Cinematography however is one of those categories whose nominee list most consistently lacks imagination or even sense. How could they neglect the inspired imagery of Paranoid Park? (Let's not even get into directing, where we would have to discuss the phenomena of Ron Howard.) It’s not unlike editing, an award that should most often be preceded by the word ‘Most’ rather than ‘Best.’ How else could the Academy manage to nominate Laurent Cantet’s The Class for Best Foreign Film and not notice that its lively classroom scenes, filled with comments and bits of behaviour coming from so many of its actors, are partially the result of some of the finest possible cutting? We’re talking about an editor—Robin Campillo is his name—whose contribution was so integral to the movie that he was given his own writing credit.
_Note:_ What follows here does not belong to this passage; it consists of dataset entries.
Simulation summary

| formula | space group | case | lab value | method | remark | result |
|---|---|---|---|---|---|---|
| Na1 P1 Zn1 | No. 129 | +3% biaxial strain in the (001) plane | unstrained Na1 P1 Zn1 (P4/nmm): a = 4.066 Å | PBE | - | lattice constant a 4.190 Å; lattice constant c 6.792 Å |
| ordered MoS0.25Se1.75 | No. 156 | - | - | r2SCAN+D3(BJ) | - | lattice constant a 3.285 Å; lattice constant c 25.84 Å |
| Al1 Ga1 O3 | No. 160 | - | - | PBE+D3(BJ) | - | lattice constant a 3.018 Å; lattice constant c 19.73 Å; density 4.631 g/cm³; mean distance to the nearest neighbour 1.858 Å; mean spacing of the layers 6.577 Å |
| Al4 Be5 Fe2 | No. 12 | lithium incorporated on the beryllium sublattice (site 3 of 3), on 1 of 15 sublattice sites | - | PBE | - | lattice constant a 7.586 Å; lattice constant b 4.391 Å; lattice constant c 7.852 Å; mean distance from the doped site to its 6 nearest neighbours 2.287 Å; change in volume per atom 1.263 % |
| ordered AlP0.5As0.5 | No. 160 | - | - | PBEsol | - | lattice constant a 3.941 Å; lattice constant c 19.32 Å; density 3.064 g/cm³; mean distance to the nearest neighbour 2.393 Å; mean distance from As to its 4 nearest neighbours 2.439 Å |
| rocksalt hafnium nitride | No. 225 | carbon incorporated on the nitrogen sublattice, on 1 of 16 sublattice sites | - | PBE | - | lattice constant a 4.549 Å; mean distance from the doped site to its 6 nearest neighbours 2.255 Å; change in volume per atom 0.465 % |
| yttrium fluoride | No. 221 | - | YF3 (Pnma): density = 5.069 g/cm³ | PBEsol | - | lattice constant a 4.331 Å; density 2.983 g/cm³; mean distance to the nearest neighbour 2.165 Å; mean distance from Y to its 6 nearest neighbours 2.165 Å |
| CdIn2O4 | I41/amd | Sb substituting for Cd, 1 in 4 | - | PBEsol | - | lattice constant a 6.552 Å; lattice constant c 9.265 Å; mean distance from the doped site to its 4 nearest neighbours 2.184 Å; change in volume per atom 1.880 % |
| Si5 Sn1 | No. 44 | aluminum incorporated on the silicon sublattice (next to 4 Si), 10% Al-doped | - | r2SCAN | - | lattice constant a 3.994 Å; lattice constant b 11.97 Å; lattice constant c 5.703 Å; mean distance from the doped site to its 4 nearest neighbours 2.449 Å; change in volume per atom 2.373 % |
| Cu1 Ni1 | No. 187 | platinum incorporated on the nickel sublattice, on 1 of 18 sublattice sites | - | PBE | - | lattice constant a 2.520 Å; lattice constant c 4.188 Å; mean distance from the doped site to its 12 nearest neighbours 2.577 Å; change in volume per atom 1.402 % |
| Al7InP6As2 | C2 | - | - | PBE | - | lattice constant a 23.11 Å; lattice constant b 5.618 Å; lattice constant c 5.618 Å |
| InAlP2 | P-4m2 | - | - | PBE | - | lattice constant a 4.043 Å; lattice constant c 5.727 Å |
| Co3 O8 Zn2 | No. 186 | magnesium incorporated on the zinc sublattice (4-fold site), on 1 of 4 sublattice sites | - | r2SCAN | - | lattice constant a 5.646 Å; lattice constant c 9.248 Å; mean distance from the doped site to its 4 nearest neighbours 1.925 Å; change in volume per atom 0.171 % |
| Li5NCl2 | R-3m | C substituting for N, 1 in 4 | - | r2SCAN | doubtful | lattice constant a 3.646 Å; lattice constant c 28.84 Å |
| ordered Mg0.25Cd0.25Hg0.25Zn0.25Te | No. 82 | - | - | LDA | - | lattice constant a 6.306 Å; lattice constant c 12.64 Å |
| CaC2-II | C2/c | - | a = 6.6, b = 4.19, c = 7.31 Å (83 K, on the paper's own axes) | r2SCAN | - | lattice constant a 6.606 Å; lattice constant b 4.173 Å; lattice constant c 7.341 Å; β of the conventional cell 106.7 ° |
| PbSbO2Br | I4mm | - | - | PBE | - | lattice constant a 3.918 Å; lattice constant c 13.33 Å; density 7.153 g/cm³; mean distance to the nearest neighbour 2.465 Å; shortest distance between two atoms 2.176 Å |
| WSTe | R3m | - | - | PBE+D3(BJ) | - | lattice constant a 3.320 Å; lattice constant c 19.10 Å; density 9.389 g/cm³; mean distance to the nearest neighbour 2.520 Å; mean spacing of the layers 6.365 Å |
| Au1 Cd1 Li2 | No. 225 | gallium incorporated on the cadmium sublattice, on 1 of 8 sublattice sites | - | r2SCAN | - | lattice constant a 6.294 Å; mean distance from the doped site to its 8 nearest neighbours 2.664 Å; change in volume per atom -0.790 % |
| Mg1 S2 Se1 Zn2 | No. 156 | - | - | PBEsol | - | lattice constant a 3.920 Å; lattice constant c 9.643 Å; density 3.859 g/cm³; mean distance to the nearest neighbour 2.355 Å; shortest distance between two atoms 2.316 Å |
| HfZrGeTiO8 | I-4 | Nb substituting for Hf, 1 in 4 | - | PBEsol | - | lattice constant a 4.901 Å; lattice constant c 10.39 Å; mean distance from the doped site to its 8 nearest neighbours 2.157 Å; change in volume per atom -0.477 % |
| layered hexagonal aluminum nitride | No. 194 | - | - | r2SCAN | - | lattice constant a 3.292 Å; lattice constant c 4.128 Å |
| In2GaAlN4 | I-4 | Sn substituting for In (site 2 of 2), 1 in 8 | - | PBEsol | - | lattice constant a 4.740 Å; lattice constant c 9.311 Å; mean distance from the doped site to its 4 nearest neighbours 2.120 Å; change in volume per atom 0.685 % |
| Ir1 Pt1 Si2 | No. 31 | - | - | PBE | - | lattice constant a 3.573 Å; lattice constant b 5.475 Å; lattice constant c 6.085 Å |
Calculations on CaPd12 (space group P6/mmm, #191) with r²SCAN+SOC yield a density of states N(E) averaged over approximately EF ± 0.4 eV of 1.292 states/eV per atom.

Calculations on Pd substituting for Co (5-fold site) in YCo2Ge2 (space group Cmme) (1 in 12) with HSE06 yield a density of states N(E) averaged over approximately EF ± 0.4 eV of 0.434 states/eV per atom.

Calculations on a phosphorus atom occupying a selenium lattice site (site 1 of 2) in NbWS3Se (space group P3m1, #156) (12.5% P doping) with r2SCAN (remark: doubtful: the cells may differ in a second way, such as a distortion that only some of them made, so their differences needn't come from the stated change) yield a density of states N(E) averaged over approximately EF ± 0.4 eV of 0.433 states/eV per atom.

Calculations on Ba2InGa3Ge4 (space group P-4m2) with r2SCAN yield a density of states N(E) averaged over approximately EF ± 0.4 eV of 0.299 states/eV per atom.

Calculations on neutral interstitial aluminum in RhCo2Al4 (space group R-3m, #166) (28 atoms per supercell) with optB88-vdW yield a density of states N(E) averaged over approximately EF ± 0.4 eV of 0.399 states/eV per atom.

With r²SCAN+rVV10, we obtain for a gallium atom occupying a nickel lattice site in L12 Ni3Fe (space group Pm-3m, #221) (on 1 of 24 sublattice sites) a density of states N(E) averaged over approximately EF ± 0.4 eV of 0.641 states/eV per atom, a spin polarization around the Fermi energy of -56.07 %, a net μ_spin per cell of 40.8 μ_B and a largest on-site spin moment of 3.190 μ_B.

With r²SCAN+SOC, we obtain for a sulfur atom occupying a carbon lattice site in UB2C (space group R-3m, #166) (on 1 of 6 sublattice sites) a density of states N(E) averaged over approximately EF ± 0.4 eV of 0.632 states/eV per atom, a net μ_spin per cell of 10.1 μ_B, a largest on-site spin moment of 1.898 μ_B and a maximum absolute site-resolved orbital moment m_orb of 1.310 μ_B.

Calculations on L12 MnNi3 (space group Pm-3m) with GAM yield a density of states N(E) averaged over approximately EF ± 0.4 eV of 0.999 states/eV per atom, a spin polarization around the Fermi energy of -45.95 % and a largest on-site spin moment of 3.594 μ_B. In the lab, it shows an ordered moment of 3.2 μB (for Mn, ordered alloy).

Calculations on a neutral Cu-on-In antisite (site 1 of 3) in Pd6CuIn5 (space group C2/m) (24-atom cell) with PBEsol yield a density of states N(E) averaged over approximately EF ± 0.4 eV of 0.387 states/eV per atom.

With rVV10, we obtain for a chromium atom occupying a tin lattice site (site 1 of 2) in TiSn3S8 (space group C2/m, #12) (on 1 of 6 sublattice sites) (remark: doubtful: it relaxed to a cell whose proportions differ from the given one's by over 8%) a density of states N(E) averaged over approximately EF ± 0.4 eV of 0.304 states/eV per atom, a spin polarization around the Fermi energy of 33.02 %, a net μ_spin per cell of 2.429 μ_B and a largest on-site spin moment of 2.493 μ_B.

Calculations on ordered Hf0.75Ti0.25S0.25Se1.75 (space group P3m1, #156) with rVV10 (remark: doubtful: the average over energy may be far from the value at the Fermi level itself, and can even change the other way) yield a density of states N(E) averaged over approximately EF ± 0.4 eV of 0.199 states/eV per atom.

Calculations on HfNbN2 (space group Pbcm, #57) with r²SCAN+SOC yield a density of states N(E) averaged over approximately EF ± 0.4 eV of 0.297 states/eV per atom.

With rVV10, we obtain for an oxygen atom occupying a sulfur lattice site (next to 2 Mo and 1 W) in W2TiMoS8 (space group Pmm2, #25) (on 1 of 32 sublattice sites) a density of states N(E) averaged over approximately EF ± 0.4 eV of 0.298 states/eV per atom.

Calculations on WNi6Ga (space group P4/mmm, #123) with r²SCAN+SOC yield a density of states N(E) averaged over approximately EF ± 0.4 eV of 0.690 states/eV per atom.

With SG4, we obtain for Pd substituting for Ga in hexagonal GaTe (space group P63/mmc) (1 in 16) a density of states N(E) averaged over approximately EF ± 0.4 eV of 0.166 states/eV per atom.

With LAK, we obtain for a neutral vacant bismuth site in BaCuBi (space group P-6m2, #187) (24 atoms per supercell) a density of states N(E) averaged over approximately EF ± 0.4 eV of 0.430 states/eV per atom.

Calculations on a neutral vacant tungsten site (4-fold site) in W3B2 (space group P4/mbm, #127) (30 atoms per supercell) with r²SCAN+SOC yield a density of states N(E) averaged over approximately EF ± 0.4 eV of 0.388 states/eV per atom.

Calculations on Ti3Pd2PtIn3 (space group P-62m) with r²SCAN+SOC yield a density of states N(E) averaged over approximately EF ± 0.4 eV of 0.466 states/eV per atom, a largest on-site spin moment of 0.546 μ_B and a maximum absolute site-resolved orbital moment m_orb of 0.007 μ_B.

Calculations on Mo substituting for Ti (site 3 of 3) in Ti3W3Al2C4 (space group P3m1) (16.7% Mo) with MVS yield a density of states N(E) averaged over approximately EF ± 0.4 eV of 0.455 states/eV per atom.

Calculations on an iridium atom occupying a cobalt lattice site in Co2ZrSi2 (space group I4/mmm, #139) (25% Ir doping) with r²SCAN+rVV10 yield a density of states N(E) averaged over approximately EF ± 0.4 eV of 0.463 states/eV per atom.

Calculations on a silver atom occupying a zinc lattice site in BaYZn2Ge2 (space group P63/mmc, #194) (on 1 of 12 sublattice sites) with r2SCAN yield a density of states N(E) averaged over approximately EF ± 0.4 eV of 0.470 states/eV per atom.

With r²SCAN+SOC, we obtain for Au2Cu2Sn (space group I4mm, #107) a density of states N(E) averaged over approximately EF ± 0.4 eV of 0.287 states/eV per atom.

Calculations on V3Se4 (space group C2/m, #12) with r2SCAN (remark: doubtful) yield a density of states N(E) averaged over approximately EF ± 0.4 eV of 0.442 states/eV per atom and a spin polarization around the Fermi energy of 38.65 %.

With HSE06, we obtain for an aluminum atom occupying a silicon lattice site in CeMo2CSi2 (space group P4/mmm, #123) (on 1 of 8 sublattice sites) a density of states N(E) averaged over approximately EF ± 0.4 eV of 0.529 states/eV per atom.

Calculations on a copper atom occupying a palladium lattice site in orthorhombic PdSi (on 1 of 16 sublattice sites) with SOGGA yield a density of states N(E) averaged over approximately EF ± 0.4 eV of 0.293 states/eV per atom.

Calculations on Cr substituting for Au in L12 AuCu3 (space group Pm-3m) (1 in 8) with HSE06 yield a density of states N(E) averaged over approximately EF ± 0.4 eV of 0.222 states/eV per atom, a spin polarization around the Fermi energy of -1.59 % and a largest on-site spin moment of 3.927 μ_B.

Calculations on a germanium atom occupying a carbon lattice site (site 6 of 7) in V2Nb3Ta2C7 (space group R3m, #160) (4.76% Ge doping) with HSE06 yield a density of states N(E) averaged over approximately EF ± 0.4 eV of 0.336 states/eV per atom.

With vdW-DF-cx, we obtain for a lutetium atom occupying a ruthenium lattice site in RuO2 (space group Pa-3, #205) (on 1 of 8 sublattice sites) a density of states N(E) averaged over approximately EF ± 0.4 eV of 0.602 states/eV per atom.

Calculations on Zr4TaS10 (space group C2/m, #12) with LDA yield a density of states N(E) averaged over approximately EF ± 0.4 eV of 0.287 states/eV per atom.

With vdW-DF2, we obtain for a titanium atom occupying a zirconium lattice site in CaY2ZrP4 (space group P2/m, #10) (on 1 of 4 sublattice sites) a density of states N(E) averaged over approximately EF ± 0.4 eV of 0.178 states/eV per atom.

With r2SCAN, we obtain for a carbon atom occupying a nitrogen lattice site (next to 3 Hf, 2 N and 3 Ti) in HfZrTiN3 (space group P-6m2, #187) (on 1 of 24 sublattice sites) a density of states N(E) averaged over approximately EF ± 0.4 eV of 0.272 states/eV per atom.

With HSE06, we obtain for Au5SiSb (space group P4/mmm) (remark: doubtful) a density of states N(E) averaged over approximately EF ± 0.4 eV of 0.233 states/eV per atom.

Within DFT (r2SCAN), a Ga atom (bonded to 4 O; 3.49 Å from the defect) at interstitial H (charge -1; as a hydroxyl; nearest metals Zn at 2.6 Å, In at 2.6 Å, In at 2.7 Å, Ga at 3.0 Å and In at 3.4 Å) in a-InGaZnO4 model prepared by cooling at 270 K/ps (remark: such values missed their lab check; a learned potential made the glass; metals trap two of the electrons, and in HSE06 such forms are almost never as stable as charge +1) is found to have a quadrupole coupling C_Q of ⁷¹Ga of 19.8 MHz and a field-gradient asymmetry η of 0.56.
Within HSE06 on r2SCAN geometries, a Ga atom (with a share of the trapped electrons; neighbours O at 1.82, 1.89 and 1.89 Å; nearest metal In at 3.05 Å; 1.81 Å from the defect) at an O vacancy (charge 0; the missing O was bonded to 2 In and 1 Ga; nearest metals Ga at 1.8 Å, In at 2.1 Å, In at 2.6 Å, In at 3.1 Å and In at 3.2 Å) in amorphous oxide with a metal composition of In:Ga:Zn = 10:1:1 (remark: such values missed their lab check; a learned potential made the glass; it may ionize in a larger cell) is found to have a quadrupole coupling C_Q of ⁷¹Ga of -10.3 MHz and a field-gradient asymmetry η of 0.38.
A Ga atom (bonded to 4 O at 1.85 to 1.87 Å) in amorphous oxide with a metal composition of In:Ga:Zn = 1:2:1 (quenched, defect-free, sample ID 3) was studied in HSE06 on r2SCAN geometries (remark: such values missed their lab check; a learned potential made the glass; the sign means little, as η is near 1), where its quadrupole coupling C_Q of ⁷¹Ga equals 12.6 MHz.
A Ga atom (bonded to 4 O; 3.68 Å from the defect) at interstitial H (charge -1; as a hydroxyl; nearest metals Zn at 2.3 Å, Zn at 2.4 Å, In at 2.5 Å, Zn at 2.8 Å and Zn at 3.1 Å) in amorphous oxide with a metal composition of In:Ga:Zn = 1:1:2 was studied in LAK on r2SCAN geometries (remark: such values missed their lab check; a learned potential made the glass; metals trap two of the electrons, and in HSE06 such forms are almost never as stable as charge +1), where its quadrupole coupling C_Q of ⁷¹Ga equals 18.4 MHz.
Within LAK on r2SCAN geometries, a Ga atom (bonded to 4 O; 2.37 Å from the defect) at an O vacancy holding two H (charge +2; as one H on metal and a hydroxyl; the missing O was bonded to 2 In, 1 Ga and 1 Zn; nearest metals In at 1.6 Å, Ga at 2.4 Å, In at 2.5 Å, Zn at 2.8 Å and In at 3.7 Å) in amorphous oxide with a metal composition of In:Ga:Zn = 4:1:1 (remark: such values missed their lab check; a learned potential made the glass) is found to have a quadrupole coupling C_Q of ⁷¹Ga of 13.8 MHz.
A Ga atom (bonded to 4 O at 1.81 to 1.85 Å) in amorphous oxide with a metal composition of In:Ga:Zn = 1:3:2 (quenched, defect-free, sample ID 7) was studied in DFT (r2SCAN) (remark: such values missed their lab check; a learned potential made the glass; the sign means little, as η is near 1), where its quadrupole coupling C_Q of ⁷¹Ga equals -8.0 MHz and its field-gradient asymmetry η equals 0.92.
A Ga atom (bonded to 4 O at 1.79 to 1.89 Å) in amorphous oxide with a metal composition of In:Ga:Zn = 1:3:6 (quenched, defect-free, sample ID 1) was studied in HSE06 on r2SCAN geometries (remark: such values missed their lab check; a learned potential made the glass), where its quadrupole coupling C_Q of ⁷¹Ga equals 16.9 MHz.
Within DFT (r2SCAN), a Ga atom (bonded to 4 O at 1.81 to 1.89 Å) in amorphous oxide with a metal composition of In:Ga:Zn = 2:1:2 (quenched, defect-free, sample ID 4) (remark: such values missed their lab check; a learned potential made the glass) is found to have a quadrupole coupling C_Q of ⁷¹Ga of -7.9 MHz and a field-gradient asymmetry η of 0.58.
Within LAK on r2SCAN geometries, a Ga atom (bonded to 5 O at 1.86 to 2.13 Å) in amorphous oxide with a metal composition of In:Ga:Zn = 4:2:3 (quenched, defect-free, sample ID 6) (remark: such values missed their lab check; a learned potential made the glass) is found to have a quadrupole coupling C_Q of ⁷¹Ga of -18.7 MHz.
Within DFT (r2SCAN), a Ga atom (bonded to 5 O; 3.44 Å from the defect) at interstitial H (charge +1; as a hydroxyl; nearest metals Ga at 2.5 Å, Ga at 2.6 Å, Ga at 2.6 Å, Ga at 3.2 Å and Ga at 3.3 Å) in amorphous-phase Ga2O3 (remark: such values missed their lab check; a learned potential made the glass) is found to have a quadrupole coupling C_Q of ⁷¹Ga of -20.6 MHz and a field-gradient asymmetry η of 0.75.
A Ga atom (bonded to 4 O; 2.33 Å from the defect) at interstitial H (charge -1; as a hydroxyl; nearest metals Ga at 2.3 Å, Zn at 2.5 Å, In at 2.7 Å, In at 2.8 Å and Zn at 2.8 Å) in amorphous In-Ga-Zn oxide (In:Ga:Zn = 2:1:1) was studied in LAK on r2SCAN geometries (remark: such values missed their lab check; a learned potential made the glass; it may ionize in a larger cell; metals trap two of the electrons, and in HSE06 such forms are almost never as stable as charge +1; includes a lasting rearrangement of the glass), where its quadrupole coupling C_Q of ⁷¹Ga equals 22.8 MHz.
A Ga atom (bonded to 4 O at 1.83 to 1.89 Å) in amorphous In-Ga-Zn oxide (In:Ga:Zn = 2:2:1) (defect-free, quenched sample 1) was studied in LAK on r2SCAN geometries (remark: such values missed their lab check; a learned potential made the glass), where its quadrupole coupling C_Q of ⁷¹Ga equals -7.5 MHz.
A Ga atom (bonded to 4 O; to 5 O without the defect; 2.53 Å from the defect) at an O vacancy (charge 0; the missing O was bonded to 2 In and 2 Ga; nearest metals In at 2.0 Å, In at 2.0 Å, Ga at 2.1 Å, Ga at 2.5 Å and Ga at 3.1 Å) in amorphous In-Ga oxide (In:Ga = 1:5) was studied in HSE06 on r2SCAN geometries (remark: such values missed their lab check; a learned potential made the glass), where its quadrupole coupling C_Q of ⁷¹Ga equals 25.6 MHz.
A Ga atom (bonded to 5 O; 3.84 Å from the defect) at an O vacancy (charge 0; the missing O was bonded to 1 In and 2 Ga; nearest metals Ga at 1.6 Å, Ga at 1.7 Å, In at 2.2 Å, In at 3.3 Å and Ga at 3.5 Å) in amorphous In-Ga oxide (In:Ga = 1:2) was studied in DFT (r2SCAN) (remark: such values missed their lab check; a learned potential made the glass), where its quadrupole coupling C_Q of ⁷¹Ga equals 18.4 MHz and its field-gradient asymmetry η equals 0.48.
Within DFT (r2SCAN), a Ga atom (bonded to 4 O; 3.43 Å from the defect) at an O vacancy holding one H (charge +1; as H on metal; the missing O was bonded to 1 In, 2 Ga and 1 Zn; nearest metals Ga at 2.0 Å, Ga at 2.2 Å, Zn at 2.2 Å, In at 2.6 Å and Ga at 2.9 Å) in amorphous oxide with a metal composition of In:Ga:Zn = 2:3:1 (remark: such values missed their lab check; a learned potential made the glass; includes a lasting rearrangement of the glass; the sign means little, as η is near 1) is found to have a quadrupole coupling C_Q of ⁷¹Ga of 12.1 MHz and a field-gradient asymmetry η of 0.99.
A Ga atom (bonded to 5 O; 3.97 Å from the defect) at an O vacancy (charge 0; the missing O was bonded to 1 In and 2 Ga; nearest metals Ga at 1.7 Å, Ga at 1.7 Å, In at 2.5 Å, In at 2.9 Å and Ga at 3.2 Å) in a-In-Ga-O (cation ratio In:Ga = 1:1) was studied in LAK on r2SCAN geometries (remark: such values missed their lab check; a learned potential made the glass), where its quadrupole coupling C_Q of ⁷¹Ga equals -22.7 MHz.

And what of that other remarkable Foreign Film nominee Waltz for Bashir, an ideal candidate for Best Animated Feature—not to mention Best Documentary—if there ever was one? Was it really not on par with Bolt? Need every Animated nominee be for kids, be rife with superfluous spectacle? Is this why neither of Richard Linklater’s wondrous animated movies Waking Life or A Scanner Darkly went without nominations in their respective years? Such are the mysteries of Oscar, I suppose. We mull them over, we get pissed off, we get happy and occasionally satisfied when we see work we believe in get rewarded and perhaps even reach a larger audience. In any case, we keep watching. Okay, I keep watching. Do you?